§ **INSTRUCTIONS TO FOLLOW**
Restate verbatim the span of lines below between the line with "functional: GGA-PBEsol" and the line with "Computed values", including those two lines, and only that span.

(Data records)
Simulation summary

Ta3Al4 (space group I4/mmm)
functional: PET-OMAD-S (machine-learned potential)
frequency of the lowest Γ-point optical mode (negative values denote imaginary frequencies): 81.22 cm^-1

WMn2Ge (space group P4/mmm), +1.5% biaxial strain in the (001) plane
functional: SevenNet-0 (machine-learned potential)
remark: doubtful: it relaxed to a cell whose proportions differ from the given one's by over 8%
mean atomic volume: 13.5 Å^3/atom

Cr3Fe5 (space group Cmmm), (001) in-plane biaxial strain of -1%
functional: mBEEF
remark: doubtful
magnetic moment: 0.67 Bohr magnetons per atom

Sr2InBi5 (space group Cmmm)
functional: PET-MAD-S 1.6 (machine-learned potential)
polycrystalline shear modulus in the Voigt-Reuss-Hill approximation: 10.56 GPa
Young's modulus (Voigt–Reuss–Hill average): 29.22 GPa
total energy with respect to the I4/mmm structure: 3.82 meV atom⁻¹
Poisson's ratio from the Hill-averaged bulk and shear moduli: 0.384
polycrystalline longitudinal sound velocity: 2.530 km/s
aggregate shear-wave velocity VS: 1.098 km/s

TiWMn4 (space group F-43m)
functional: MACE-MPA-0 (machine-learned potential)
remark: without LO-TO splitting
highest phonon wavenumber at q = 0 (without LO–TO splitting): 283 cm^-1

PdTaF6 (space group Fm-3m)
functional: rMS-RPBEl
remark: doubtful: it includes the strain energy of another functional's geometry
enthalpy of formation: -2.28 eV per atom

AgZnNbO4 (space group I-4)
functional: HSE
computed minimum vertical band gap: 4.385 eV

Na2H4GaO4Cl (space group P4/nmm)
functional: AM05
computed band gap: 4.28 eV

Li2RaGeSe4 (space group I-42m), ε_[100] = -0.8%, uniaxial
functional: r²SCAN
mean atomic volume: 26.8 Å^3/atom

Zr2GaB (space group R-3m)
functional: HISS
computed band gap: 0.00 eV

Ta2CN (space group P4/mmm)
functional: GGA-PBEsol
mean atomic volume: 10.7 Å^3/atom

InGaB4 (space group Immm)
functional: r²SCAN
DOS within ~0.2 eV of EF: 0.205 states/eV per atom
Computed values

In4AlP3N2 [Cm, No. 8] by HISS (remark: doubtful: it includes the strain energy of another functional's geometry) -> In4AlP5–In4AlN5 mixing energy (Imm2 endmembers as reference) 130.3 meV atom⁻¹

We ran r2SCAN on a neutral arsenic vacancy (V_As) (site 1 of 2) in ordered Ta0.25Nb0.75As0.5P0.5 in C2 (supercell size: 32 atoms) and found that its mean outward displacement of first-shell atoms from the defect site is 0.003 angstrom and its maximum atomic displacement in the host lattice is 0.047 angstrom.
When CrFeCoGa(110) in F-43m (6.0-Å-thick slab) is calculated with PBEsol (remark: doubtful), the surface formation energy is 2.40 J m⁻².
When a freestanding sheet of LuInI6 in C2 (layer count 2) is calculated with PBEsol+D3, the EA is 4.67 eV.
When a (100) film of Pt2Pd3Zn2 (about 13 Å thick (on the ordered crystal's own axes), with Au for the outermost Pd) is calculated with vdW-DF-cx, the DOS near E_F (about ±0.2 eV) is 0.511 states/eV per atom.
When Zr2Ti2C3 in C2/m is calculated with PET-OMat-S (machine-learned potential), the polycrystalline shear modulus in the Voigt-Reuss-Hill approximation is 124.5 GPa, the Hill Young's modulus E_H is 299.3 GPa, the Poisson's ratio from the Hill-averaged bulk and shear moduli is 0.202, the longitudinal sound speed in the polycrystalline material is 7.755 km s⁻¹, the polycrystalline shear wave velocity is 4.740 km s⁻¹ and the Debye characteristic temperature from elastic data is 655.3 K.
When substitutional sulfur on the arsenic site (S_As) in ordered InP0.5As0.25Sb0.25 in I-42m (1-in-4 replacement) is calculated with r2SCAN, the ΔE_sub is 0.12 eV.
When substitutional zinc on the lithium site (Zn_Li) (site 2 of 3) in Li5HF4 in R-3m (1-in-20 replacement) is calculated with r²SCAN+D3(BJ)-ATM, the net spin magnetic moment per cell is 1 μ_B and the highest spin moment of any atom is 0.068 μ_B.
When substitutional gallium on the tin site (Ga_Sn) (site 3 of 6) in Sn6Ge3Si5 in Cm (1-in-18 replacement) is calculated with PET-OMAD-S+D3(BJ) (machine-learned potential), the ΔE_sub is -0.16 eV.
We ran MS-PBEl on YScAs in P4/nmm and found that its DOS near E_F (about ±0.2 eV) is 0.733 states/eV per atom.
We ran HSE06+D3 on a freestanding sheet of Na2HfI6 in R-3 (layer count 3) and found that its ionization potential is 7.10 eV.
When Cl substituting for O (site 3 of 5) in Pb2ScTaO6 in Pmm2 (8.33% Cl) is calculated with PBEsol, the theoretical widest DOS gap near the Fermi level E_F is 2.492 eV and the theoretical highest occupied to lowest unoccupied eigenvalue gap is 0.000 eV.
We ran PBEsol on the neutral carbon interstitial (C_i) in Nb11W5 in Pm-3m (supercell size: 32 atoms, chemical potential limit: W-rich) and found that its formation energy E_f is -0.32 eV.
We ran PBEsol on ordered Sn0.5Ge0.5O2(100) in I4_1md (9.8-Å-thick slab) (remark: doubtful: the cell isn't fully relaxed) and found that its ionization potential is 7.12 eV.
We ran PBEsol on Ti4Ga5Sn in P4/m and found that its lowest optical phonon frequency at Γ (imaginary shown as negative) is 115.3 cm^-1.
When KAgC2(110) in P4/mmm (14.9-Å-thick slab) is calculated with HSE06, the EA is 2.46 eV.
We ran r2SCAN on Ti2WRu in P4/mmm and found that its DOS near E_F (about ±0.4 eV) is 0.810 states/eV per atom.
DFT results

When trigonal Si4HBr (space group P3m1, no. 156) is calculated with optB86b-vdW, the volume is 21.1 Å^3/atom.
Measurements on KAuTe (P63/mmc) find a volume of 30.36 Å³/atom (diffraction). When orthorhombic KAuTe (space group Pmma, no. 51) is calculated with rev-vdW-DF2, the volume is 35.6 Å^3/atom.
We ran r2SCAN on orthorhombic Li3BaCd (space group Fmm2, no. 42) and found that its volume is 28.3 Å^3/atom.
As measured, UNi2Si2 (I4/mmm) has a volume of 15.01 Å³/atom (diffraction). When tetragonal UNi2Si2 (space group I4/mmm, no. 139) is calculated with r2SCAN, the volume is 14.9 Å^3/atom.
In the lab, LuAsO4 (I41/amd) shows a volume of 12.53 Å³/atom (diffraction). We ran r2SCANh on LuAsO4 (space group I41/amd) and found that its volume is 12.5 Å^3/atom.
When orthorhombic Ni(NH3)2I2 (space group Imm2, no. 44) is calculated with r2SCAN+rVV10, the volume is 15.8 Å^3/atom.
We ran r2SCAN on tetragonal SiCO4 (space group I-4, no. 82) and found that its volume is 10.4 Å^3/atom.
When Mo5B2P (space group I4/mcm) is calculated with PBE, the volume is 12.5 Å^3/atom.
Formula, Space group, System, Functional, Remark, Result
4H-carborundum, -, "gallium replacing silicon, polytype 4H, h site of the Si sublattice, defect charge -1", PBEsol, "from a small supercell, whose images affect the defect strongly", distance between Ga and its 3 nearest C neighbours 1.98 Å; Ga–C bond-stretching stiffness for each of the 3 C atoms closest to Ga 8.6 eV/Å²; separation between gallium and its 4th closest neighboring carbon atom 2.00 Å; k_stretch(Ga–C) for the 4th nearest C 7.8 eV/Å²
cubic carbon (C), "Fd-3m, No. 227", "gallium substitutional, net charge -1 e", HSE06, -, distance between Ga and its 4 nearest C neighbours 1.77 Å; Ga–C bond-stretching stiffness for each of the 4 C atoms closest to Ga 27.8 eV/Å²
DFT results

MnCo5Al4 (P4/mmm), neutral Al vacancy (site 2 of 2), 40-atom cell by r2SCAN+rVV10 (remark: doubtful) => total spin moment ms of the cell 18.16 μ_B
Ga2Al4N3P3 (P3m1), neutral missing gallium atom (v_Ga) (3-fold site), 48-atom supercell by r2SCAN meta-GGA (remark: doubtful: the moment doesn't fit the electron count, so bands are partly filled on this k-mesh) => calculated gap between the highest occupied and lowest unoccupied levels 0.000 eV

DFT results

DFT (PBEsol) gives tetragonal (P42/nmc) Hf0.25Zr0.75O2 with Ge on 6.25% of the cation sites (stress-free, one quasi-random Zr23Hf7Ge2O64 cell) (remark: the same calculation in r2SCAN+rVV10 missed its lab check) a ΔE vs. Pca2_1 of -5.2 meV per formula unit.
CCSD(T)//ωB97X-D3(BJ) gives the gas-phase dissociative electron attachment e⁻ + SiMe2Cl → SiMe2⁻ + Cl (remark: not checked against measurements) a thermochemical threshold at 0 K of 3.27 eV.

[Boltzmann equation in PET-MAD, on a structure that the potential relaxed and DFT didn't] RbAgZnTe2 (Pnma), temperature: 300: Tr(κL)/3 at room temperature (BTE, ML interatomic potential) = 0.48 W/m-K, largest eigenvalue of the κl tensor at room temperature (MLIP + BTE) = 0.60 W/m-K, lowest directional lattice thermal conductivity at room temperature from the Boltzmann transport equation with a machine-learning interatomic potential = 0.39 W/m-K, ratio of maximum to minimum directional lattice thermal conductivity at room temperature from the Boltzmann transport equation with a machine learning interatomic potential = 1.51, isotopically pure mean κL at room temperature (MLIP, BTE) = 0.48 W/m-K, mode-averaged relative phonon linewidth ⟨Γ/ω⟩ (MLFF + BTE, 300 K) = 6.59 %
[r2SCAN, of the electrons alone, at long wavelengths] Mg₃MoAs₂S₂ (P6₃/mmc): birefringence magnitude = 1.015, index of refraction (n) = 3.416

§ **RESPONSE TO THE EXERCISE**
functional: GGA-PBEsol
mean atomic volume: 10.7 Å^3/atom

InGaB4 (space group Immm)
functional: r²SCAN
DOS within ~0.2 eV of EF: 0.205 states/eV per atom
Computed values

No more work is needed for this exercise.